Ernie Regehr. James Lorimer & Co, 1987, 273pp, $16.95pb, $24.95 cloth
Ernie Regehr's Arms Canada reveals our nation's role m the global arms race, challenges the premises of continentalist arms and foreign policies, and offers a bold, independent alternative.
Arms Canada documents how Canada's defence policy is tied to goals that are far removed from national security. Regehr's careful research is largely based on government publications that promote weapons exports, and it shows how national priorities have been lured by economic growth and exports to the U.S. and the Third World. Even Canada's selection of weapons for its own armed forces are influenced by its obligation under the terms of the 1959 Defence Production Sharing Arrangement to import from the U.S. quantities of materials that balance its exports. Regehr also shows how this bilateral agreement with the U.S. has become an increasingly bad bargain for Canada. It involves our importing advanced new weapons systems proportionate to our exports of small components for their large weapons systems.

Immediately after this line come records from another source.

Estimated by a model fitted to DFT

Formula, Space group, Case, Theory, Remark, Result
ZrN, Fm-3m, "Re migration by the vacancy mechanism, rock-salt, on N's site, paired with a vacancy of N", surrogate r2SCAN meta-GGA, -, migration barrier 3.96 eV
SiC, F-43m, "Ca migration by the interstitial mechanism, 3C, charge +2", ML-predicted r2SCAN meta-GGA, -, migration barrier 2.27 eV
Si-I, -, N-Au pair (N_i–Au_Si), estimated HSE06 hybrid DFT, shallow levels aren't counted, donor level (+/0) below E_c 1.01 eV
TiO2, P42/mnm, "Ru migration by the interstitial mechanism, rutile, charge +1", ML-predicted HSE06 hybrid DFT, -, migration barrier 1.44 eV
Surrogate-model predictions

| Formula | Method | Remark | Ideal work of separation [J/m^2] |
|---|---|---|---|
| P-6m2 MoC(11-20) on Pmmn TaNi3(010) | ML-r2SCAN+rVV10 | - | 4.56 |
| film of TiB(101) on Ta2B(101) | ML-r2SCAN+rVV10 | - | 4.52 |
| Co(0001) on YAlO3(100) (orthorhombic perovskite structure) | ML-r2SCAN+rVV10 | this method failed a lab check: a work of adhesion's change between two substrates | 1.38 |
| film of Ir(111) on FeSn(0001) | ML-r2SCAN+rVV10 | - | 5.3 |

Regehr also reveals that Canadian exports to the U.S. result in Canadian weapons being used in conflicts around the globe. He notes that the "sophisticated microcircuitry from Garret Manufacturing of Rexdale, Ontario," guided F-15 jet fighters in the American invasion of Grenada. Also, helicopter engine parts and blades, navigational and landing gear of transport aircraft and the F-15s cockpit cooling system used in the Grenada invasion were all manufactured in Canada. Also, Canadian avionics were employed in the F-11 U.S. bomber attack on Tripoli and Canadian firms provided parts for U.S. assembled tanks and armored vehicles used in Beirut. Largely because of the lack of any end use controls on Canadian weapons exported to the U.S., these arms are sent to such international war zones as El Salvador, Honduras, Iran and Iraq, the Horn of Africa and the Middle East.
Regehr demonstrates that Canada's export control system is ineffective in preventing direct sales to areas of conflict and human rights violators. He notes how when "economic interests come into play -- notably in the case of Indonesia -- the fact of the country's involvement in conflict is overridden." He calls for an open, annual review of a list of human rights violators, to which Canadian arms sales would he banned. This would prevent repeats of such absurd examples as Canadian export permits to allow the sale of "body armor and flak suits," permitted because they were "protective items that did not pose a threat to the civilian population."
One weakness of Arms Canada is its refusal to concede to any domestic source of Canadian militarism. Accepting Peter C. Newman's view that "we are a nonviolent people ... by virtue of both temperament and history," Regehr lets this myth of Canadian innocence lead him into making historical errors. Most notable was his assertion that, "not since Confederation have Canadian armed forces fought on Canadian soil," which forgets their importance in the suppression of the Riel Rebellion. It would have been better for Regehr to simply state that the domestic role of the Canadian armed forces is not the focus of his book, but is worthy of separate study.
Despite these omissions, Arms Canada has some important messages for Canadians and the peace movement, especially the need to restructure our armed forces and defence industries around Canadian needs. Regehr also points to the need to understand such usually overlooked areas as the Canadian stationing of troops in Europe and the importance of the demilitarization of Central Europe to Canadian security. He also gives the unusual message that in the short term, a Canadian-based defence policy will not save money; it will, however, be a better investment in human survival.